Display case with a banner "Going Global: IPUMS International" and memorabilia from around the world
The display case at IPUMS HQ

A new exhibit, “Going Global: IPUMS International,” is now on display at IPUMS headquarters, housed at the University of Minnesota. The exhibit features pieces that tell the history and scope of IPUMS International.

Beginning in 1999 with a social science infrastructure grant from the National Science Foundation, IPUMS International had a simple yet audaciously ambitious goal: preserve the world’s microdata resources and democratize access to those resources. Twenty-four years later, the goals are: collecting and preserving census and survey data and documentation; harmonizing those data; and disseminating the harmonized data free of charge. The data series includes information on an impressive range of population characteristics, including fertility, nuptiality, life-course transitions, migration, labor-force participation, occupational structure, education, ethnicity, and household composition.

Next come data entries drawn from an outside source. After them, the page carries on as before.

1. Mn2Ni4AlSi (P3m1), (10-10) surface: ML-r2SCAN meta-GGA surface energy 2.05 J/m^2
2. Mg2CuAu9 (P4/mmm, No. 123): ML-r2SCAN meta-GGA estimated VBM–CBM gap 0.00 eV
3. Y2In/ZnS(001) Schottky junction: ML-r2SCAN with HSE06 band edges (remark: this method failed a lab check) φ_Bn 0.74 eV
4. C3H3F3NNaO3S (Pnma, No. 62): ML-HSE06 hybrid DFT estimated VBM–CBM gap 7.64 eV
5. Pb2Pt3O8 (Fm-3m, No. 225): ML-HSE06 hybrid DFT estimated VBM–CBM gap 2.10 eV
6. Ba3ZnRuO7 (I4mm): ML-r2SCAN meta-GGA compression modulus 102 GPa
7. Lu2W2O9 (P-1, No. 2), Va_Lu migration, ion charge: 3, path: the easiest: ML-HSE06 on a learned potential's paths E_m 2.59 eV
8. RaLa2O4 (Pnma, No. 62), Va_Ra migration, ion charge: 2, path: the easiest: ML-r2SCAN on a learned potential's paths E_m 0.76 eV
9. a-YGeTe (atomic ratio Y:Ge:Te = 54:7:39): ML-r2SCAN+rVV10 (remark: a learned potential made the glass) mass density 5.38 g/cm3
10. Pnma MoO3(100) with an I4/mmm Sr2ZnN2(001) overlayer: ML-r2SCAN+rVV10 with HSE06 band edges valence band offset ΔE_v (positive if lower in MoO3) 2.39 eV
11. ZnAlSbTe (C2): ML-r2SCAN and r2SCAN+rVV10 static ε_r 11.4
12. Ca3Si3Bi2B2Te3O24 (P-1, No. 2): ML-r2SCAN0 high-frequency dielectric constant 3.28
13. K2Mg2TeO6 (C2/m, No. 12): ML-HSE06 hybrid DFT estimated VBM–CBM gap 4.98 eV
14. Sr2Cu4Zn5 (C2/m): ML-r2SCAN meta-GGA modulus of rigidity (G) 23.1 GPa
15. Pd4Mg (P321): ML-r2SCAN meta-GGA estimated VBM–CBM gap 0.00 eV
16. NaMg2GaTe4 (Pnma, No. 62), calcium-for-sodium substitution (Ca_Na): ML-HSE06 hybrid DFT (remark: further charges may be stable) (+1/0) charge transition level above the VBM 2.27 eV
17. La2MnIn (Fm-3m, No. 225), (110) face: ML-RPBE RPBE adsorption energy of CO -1.44 eV
18. interface of In0.25Al0.3125Ga0.4375As with In0.875Al0.125P grown on InP(001): ML-HSE06 with spin–orbit coupling (remark: this method failed a lab check) valence band offset ΔE_v (positive if lower in In0.875Al0.125P) 0.41 eV
19. C10H2Cl4F3FrO2 (P-1, No. 2): ML-r2SCAN+rVV10 E_form -0.60 eV per atom
20. Te bilayer (group 64): ML-r2SCAN+rVV10 (remark: this method failed a lab check) work of adhesion 0.352 J/m^2
21. SrYBS4 (C2/m, No. 12), vacant boron site (Va_B), under the most favorable growth conditions for the defect: ML-r2SCAN with HSE06 band edges (remark: further charges may be stable) formation energy ΔE_f with the Fermi level at the center of the bandgap 1.36 eV
22. BaSr7Mn8O24 (P212121): ML-r2SCANh high-frequency dielectric constant 5.86
23. MoMnB4 (Pbam): ML-r2SCAN meta-GGA compression modulus 257 GPa
24. TlSnBr2F (Imm2, No. 44): ML-r2SCAN+rVV10 effective mass (holes) 0.44 m₀
25. Pm-3m BaZrO3(100)/Pnma BiF3(010) interface: ML-r2SCAN+rVV10 (remark: this method failed a lab check) interfacial work of separation 1.32 J/m^2
26. Ba2NbO2(SeO3)2Cl (P21), (001) surface, from the bulk band edges: ML-HSE06 hybrid DFT ionization energy 7.27 eV
27. amorphous As21Ge4Se63S12: ML-r2SCAN+D3 (remark: a learned potential made the glass) estimated E_gap (excl. tail states) 1.72 eV
28. Ba2SrSbN (P4/mmm), (101) surface: ML-DFT (PBEsol) vacuum work function 1.92 eV
29. Li-doped Mo at 650 K: ML-r2SCAN meta-GGA grain boundary segregation free energy -0.58 eV
30. a-Si17.2La11Al8.4O63.4: an ML model of a learned potential mass density 3.75 g/cm3
31. PbI2 monolayer/Pd(100) interface: ML-r2SCAN+rVV10 unrelaxed W_sep 1.61 J/m^2
32. terbium formate (R3m, No. 160), calcium-for-terbium substitution (Ca_Tb): ML-r2SCAN with HSE06 band edges (remark: further charges may be stable; 4f levels left out) (+1/0) charge transition level above the VBM 0.65 eV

Approximate values from a learned model for real and hypothetical materials (not calculations)

Calculations on the ZnS₁₋ₓTeₓ (x = 0.0625)/In₀.₀₆₂₅Al₀.₄₃₇₅Ga₀.₅As interface, coherently strained to (001)-oriented GaAs₀.₃₇₅Sb₀.₆₂₅ with ML-HSE06 with spin–orbit coupling (remark: this method failed a lab check) yield a conduction band lineup (In₀.₀₆₂₅Al₀.₄₃₇₅Ga₀.₅As measured from ZnS₀.₉₃₇₅Te₀.₀₆₂₅) of 0.15 eV.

Dr. Bob McCaa standing behind a table with stacks of paper
Dr. Bob McCaa

Source data for IPUMS International are generously provided by participating national statistical offices. Our staff develop and nurture relationships with representatives of NSOs from around the world. As IPUMS International got underway, co-principal investigator Dr. Bob McCaa, University of Minnesota Department of History, “proved to have formidable persuasive powers and managed to convince . . . agency directors of the benefits of preservation and access to scientific information.” Over time, IPUMS International developed a team of research scientists articulating to a broad international audience the significance of the IPUMS data collection, harmonization, and preservation work. Today, an NSF advisory committee, senior personnel including research scientists and data analysts, an external advisory panel, and graduate and undergraduate research assistants all support the work of IPUMS International.